*ABOUT THIS EXERCISE:* Repeat, line for line, the entries below from the first line to the line containing "Ge5Si3 in Cm", counting both ends.

*Items from a data source:*
________________________
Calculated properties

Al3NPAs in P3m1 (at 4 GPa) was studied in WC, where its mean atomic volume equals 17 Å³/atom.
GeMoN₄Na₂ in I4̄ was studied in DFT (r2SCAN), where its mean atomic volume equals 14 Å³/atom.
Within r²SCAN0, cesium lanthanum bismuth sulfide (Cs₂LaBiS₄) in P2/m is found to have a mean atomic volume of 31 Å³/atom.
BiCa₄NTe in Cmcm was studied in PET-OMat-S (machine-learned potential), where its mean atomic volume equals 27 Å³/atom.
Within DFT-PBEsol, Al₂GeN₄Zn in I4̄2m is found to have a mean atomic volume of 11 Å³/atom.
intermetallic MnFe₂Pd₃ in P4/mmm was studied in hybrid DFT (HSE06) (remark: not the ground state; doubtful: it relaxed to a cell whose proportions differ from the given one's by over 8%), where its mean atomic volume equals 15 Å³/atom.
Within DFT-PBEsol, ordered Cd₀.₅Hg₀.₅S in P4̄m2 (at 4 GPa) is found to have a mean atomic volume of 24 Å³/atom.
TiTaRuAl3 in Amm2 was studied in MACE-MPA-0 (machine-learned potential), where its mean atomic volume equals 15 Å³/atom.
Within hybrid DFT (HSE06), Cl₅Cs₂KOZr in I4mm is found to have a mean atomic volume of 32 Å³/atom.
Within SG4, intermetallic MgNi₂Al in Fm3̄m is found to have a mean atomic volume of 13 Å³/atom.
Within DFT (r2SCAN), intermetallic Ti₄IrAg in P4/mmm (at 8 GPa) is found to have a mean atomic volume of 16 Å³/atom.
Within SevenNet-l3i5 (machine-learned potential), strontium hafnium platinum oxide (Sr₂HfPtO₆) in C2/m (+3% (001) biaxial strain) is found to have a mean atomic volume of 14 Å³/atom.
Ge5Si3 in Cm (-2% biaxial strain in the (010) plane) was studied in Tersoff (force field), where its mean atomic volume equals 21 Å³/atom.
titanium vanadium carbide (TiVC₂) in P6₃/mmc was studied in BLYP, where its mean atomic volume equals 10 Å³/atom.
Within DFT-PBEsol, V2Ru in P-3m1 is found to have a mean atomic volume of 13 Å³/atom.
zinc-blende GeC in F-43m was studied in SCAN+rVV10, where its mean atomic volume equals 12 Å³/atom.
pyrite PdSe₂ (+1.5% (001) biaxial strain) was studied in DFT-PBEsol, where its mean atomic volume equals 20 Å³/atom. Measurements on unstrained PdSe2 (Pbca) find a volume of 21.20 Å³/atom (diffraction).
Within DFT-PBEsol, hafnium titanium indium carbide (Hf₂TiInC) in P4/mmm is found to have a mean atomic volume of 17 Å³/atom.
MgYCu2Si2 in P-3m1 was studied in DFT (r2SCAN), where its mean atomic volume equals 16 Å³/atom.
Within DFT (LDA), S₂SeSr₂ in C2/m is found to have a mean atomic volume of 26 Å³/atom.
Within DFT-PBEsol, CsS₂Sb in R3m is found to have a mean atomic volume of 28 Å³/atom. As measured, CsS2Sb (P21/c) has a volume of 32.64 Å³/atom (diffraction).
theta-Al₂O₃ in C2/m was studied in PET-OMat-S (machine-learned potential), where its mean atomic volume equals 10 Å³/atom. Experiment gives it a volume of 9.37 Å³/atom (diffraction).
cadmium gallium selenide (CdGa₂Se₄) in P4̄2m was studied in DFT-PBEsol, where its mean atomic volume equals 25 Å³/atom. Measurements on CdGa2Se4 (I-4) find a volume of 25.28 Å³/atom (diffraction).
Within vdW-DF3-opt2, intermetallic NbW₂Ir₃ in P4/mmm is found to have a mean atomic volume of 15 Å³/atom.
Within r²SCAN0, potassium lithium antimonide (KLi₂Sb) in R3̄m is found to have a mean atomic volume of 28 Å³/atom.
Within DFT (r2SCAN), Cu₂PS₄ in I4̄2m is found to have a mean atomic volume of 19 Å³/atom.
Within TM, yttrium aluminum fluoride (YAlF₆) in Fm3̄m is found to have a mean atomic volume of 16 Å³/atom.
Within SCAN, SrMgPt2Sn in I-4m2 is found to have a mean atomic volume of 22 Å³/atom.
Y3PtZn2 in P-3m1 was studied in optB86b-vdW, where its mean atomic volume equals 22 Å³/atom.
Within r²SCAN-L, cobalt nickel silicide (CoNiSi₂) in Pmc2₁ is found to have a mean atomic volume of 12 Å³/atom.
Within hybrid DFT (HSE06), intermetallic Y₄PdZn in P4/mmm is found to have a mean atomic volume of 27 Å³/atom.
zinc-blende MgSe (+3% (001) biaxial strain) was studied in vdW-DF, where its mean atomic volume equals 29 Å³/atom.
________________________
*WRITTEN REPLY:*
Calculated properties

Al3NPAs in P3m1 (at 4 GPa) was studied in WC, where its mean atomic volume equals 17 Å³/atom.
GeMoN₄Na₂ in I4̄ was studied in DFT (r2SCAN), where its mean atomic volume equals 14 Å³/atom.
Within r²SCAN0, cesium lanthanum bismuth sulfide (Cs₂LaBiS₄) in P2/m is found to have a mean atomic volume of 31 Å³/atom.
BiCa₄NTe in Cmcm was studied in PET-OMat-S (machine-learned potential), where its mean atomic volume equals 27 Å³/atom.
Within DFT-PBEsol, Al₂GeN₄Zn in I4̄2m is found to have a mean atomic volume of 11 Å³/atom.
intermetallic MnFe₂Pd₃ in P4/mmm was studied in hybrid DFT (HSE06) (remark: not the ground state; doubtful: it relaxed to a cell whose proportions differ from the given one's by over 8%), where its mean atomic volume equals 15 Å³/atom.
Within DFT-PBEsol, ordered Cd₀.₅Hg₀.₅S in P4̄m2 (at 4 GPa) is found to have a mean atomic volume of 24 Å³/atom.
TiTaRuAl3 in Amm2 was studied in MACE-MPA-0 (machine-learned potential), where its mean atomic volume equals 15 Å³/atom.
Within hybrid DFT (HSE06), Cl₅Cs₂KOZr in I4mm is found to have a mean atomic volume of 32 Å³/atom.
Within SG4, intermetallic MgNi₂Al in Fm3̄m is found to have a mean atomic volume of 13 Å³/atom.
Within DFT (r2SCAN), intermetallic Ti₄IrAg in P4/mmm (at 8 GPa) is found to have a mean atomic volume of 16 Å³/atom.
Within SevenNet-l3i5 (machine-learned potential), strontium hafnium platinum oxide (Sr₂HfPtO₆) in C2/m (+3% (001) biaxial strain) is found to have a mean atomic volume of 14 Å³/atom.
Ge5Si3 in Cm (-2% biaxial strain in the (010) plane) was studied in Tersoff (force field), where its mean atomic volume equals 21 Å³/atom.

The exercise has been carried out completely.